**ACTIVITY A:**
Using the interview with Arthur Hayes, answer each of these, marking your answers the same way:
(i) With whom did Global Coin Research partner at the Asia Blockchain Summit?
(ii) In which city did Joyce Yang interview Arthur Hayes?
(iii) What position does Arthur Hayes say he holds at BitMex?
**ACTIVITY B:** In one or two sentences, explain what Joyce Yang heard as Nouriel's main premise in the debate, according to the interview with Arthur Hayes.

**EXCERPT TO READ:**
Global Coin Research partnered up with Blocktempo at the Asia Blockchain Summit last week. Our founder Joyce Yang interviewed Arthur Hayes in Taipei on his debate with Nouriel Roubini, privacy, Bitmex and DEXes, Facebook coin, crypto media.

Additional sources:

https://podcasts.apple.com/us/podcast/ep-29-bitmex-arthur-hayes-on-his-debate-nouriel-roubini/id1399033937?i=1000444242879

Transcript:

Arthur Hayes 

Hi everyone, this is Arthur Hayes. I’m the co-founder and CEO of BitMex, and welcome to the Asia Blockchain Summit 2019. 

Joyce Yang 

Hi guys, this is Joyce Yang from Global Coin Research. I’m here with Block Tempo Live at Asia Blockchain Summit with Arthur Hayes. We’re excited to have him here. We just came out of a great debate with Arthur and Nora Viding, and there was a lot to talk about there. My takeaway was that Nouriel was seriously just shitting on a lot of…. Excuse my playing on TV, but he was really just highlighting the fact that there’s so much Shitcoins in this space, and that a lot of retail folks are getting hurt. And that was his main premise that I heard kind of over and over again. What did you think of it?

**GIVEN DATA:**
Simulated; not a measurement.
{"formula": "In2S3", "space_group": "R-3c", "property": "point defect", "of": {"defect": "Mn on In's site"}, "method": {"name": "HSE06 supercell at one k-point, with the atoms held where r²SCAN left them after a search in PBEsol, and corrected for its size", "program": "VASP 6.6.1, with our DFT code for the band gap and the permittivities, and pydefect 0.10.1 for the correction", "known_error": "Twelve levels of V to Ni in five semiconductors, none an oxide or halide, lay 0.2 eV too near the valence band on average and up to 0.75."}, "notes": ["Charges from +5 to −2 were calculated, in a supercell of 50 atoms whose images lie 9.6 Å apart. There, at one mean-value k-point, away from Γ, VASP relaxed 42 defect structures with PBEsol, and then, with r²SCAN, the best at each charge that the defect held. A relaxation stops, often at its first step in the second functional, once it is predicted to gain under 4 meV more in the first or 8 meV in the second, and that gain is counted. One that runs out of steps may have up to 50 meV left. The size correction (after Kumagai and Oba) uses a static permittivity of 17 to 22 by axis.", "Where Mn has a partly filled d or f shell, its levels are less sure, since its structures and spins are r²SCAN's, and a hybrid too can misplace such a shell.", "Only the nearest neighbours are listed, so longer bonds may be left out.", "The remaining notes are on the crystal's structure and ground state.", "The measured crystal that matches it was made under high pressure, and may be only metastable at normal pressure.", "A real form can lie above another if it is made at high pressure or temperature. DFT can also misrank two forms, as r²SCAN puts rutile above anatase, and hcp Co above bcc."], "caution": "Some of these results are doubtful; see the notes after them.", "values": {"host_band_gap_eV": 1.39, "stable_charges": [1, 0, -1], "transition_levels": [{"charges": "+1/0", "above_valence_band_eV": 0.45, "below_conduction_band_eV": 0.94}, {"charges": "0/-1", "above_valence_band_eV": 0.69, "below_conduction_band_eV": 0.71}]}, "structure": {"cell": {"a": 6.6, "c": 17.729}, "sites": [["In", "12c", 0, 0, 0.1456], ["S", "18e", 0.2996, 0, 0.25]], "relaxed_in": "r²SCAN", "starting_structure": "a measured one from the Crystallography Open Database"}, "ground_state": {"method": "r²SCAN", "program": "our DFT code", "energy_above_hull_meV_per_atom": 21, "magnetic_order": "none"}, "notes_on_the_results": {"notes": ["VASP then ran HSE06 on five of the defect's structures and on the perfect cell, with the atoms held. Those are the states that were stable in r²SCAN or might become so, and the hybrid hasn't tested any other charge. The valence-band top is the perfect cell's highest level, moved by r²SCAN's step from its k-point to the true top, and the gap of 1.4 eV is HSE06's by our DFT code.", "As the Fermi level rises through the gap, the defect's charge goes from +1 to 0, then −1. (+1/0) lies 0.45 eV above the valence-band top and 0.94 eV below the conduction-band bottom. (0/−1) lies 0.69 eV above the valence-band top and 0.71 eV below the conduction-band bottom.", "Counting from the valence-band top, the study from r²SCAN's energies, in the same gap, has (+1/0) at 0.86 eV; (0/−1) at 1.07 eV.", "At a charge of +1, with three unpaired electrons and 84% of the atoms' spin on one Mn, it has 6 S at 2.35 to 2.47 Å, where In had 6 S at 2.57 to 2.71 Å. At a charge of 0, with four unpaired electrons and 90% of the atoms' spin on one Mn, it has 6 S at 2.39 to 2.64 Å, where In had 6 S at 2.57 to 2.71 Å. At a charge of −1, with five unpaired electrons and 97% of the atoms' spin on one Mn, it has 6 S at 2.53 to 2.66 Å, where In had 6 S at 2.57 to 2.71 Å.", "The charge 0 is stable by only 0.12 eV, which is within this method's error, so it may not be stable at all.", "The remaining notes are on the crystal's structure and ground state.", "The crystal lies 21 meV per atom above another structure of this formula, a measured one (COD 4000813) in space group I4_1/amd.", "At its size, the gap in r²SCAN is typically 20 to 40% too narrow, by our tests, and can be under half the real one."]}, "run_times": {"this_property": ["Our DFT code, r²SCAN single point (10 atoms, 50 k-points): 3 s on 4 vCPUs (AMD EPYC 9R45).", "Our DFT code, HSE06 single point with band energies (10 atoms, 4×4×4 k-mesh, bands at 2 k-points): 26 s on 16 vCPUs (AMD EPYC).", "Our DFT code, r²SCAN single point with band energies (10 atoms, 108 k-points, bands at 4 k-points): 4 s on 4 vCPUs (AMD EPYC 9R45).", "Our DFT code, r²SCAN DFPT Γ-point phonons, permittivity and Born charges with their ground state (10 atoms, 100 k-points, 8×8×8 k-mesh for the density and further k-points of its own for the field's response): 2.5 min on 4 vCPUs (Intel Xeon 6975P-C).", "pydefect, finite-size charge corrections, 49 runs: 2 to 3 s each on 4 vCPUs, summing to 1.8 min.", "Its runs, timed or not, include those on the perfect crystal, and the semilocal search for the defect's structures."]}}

**WRITTEN RESPONSE A:**
(i) Blocktempo
(ii) Taipei
(iii) Co-founder and CEO

**WRITTEN RESPONSE B:** She heard him highlighting, over and over again, that there are so many "Shitcoins" in the space and that a lot of retail folks are getting hurt.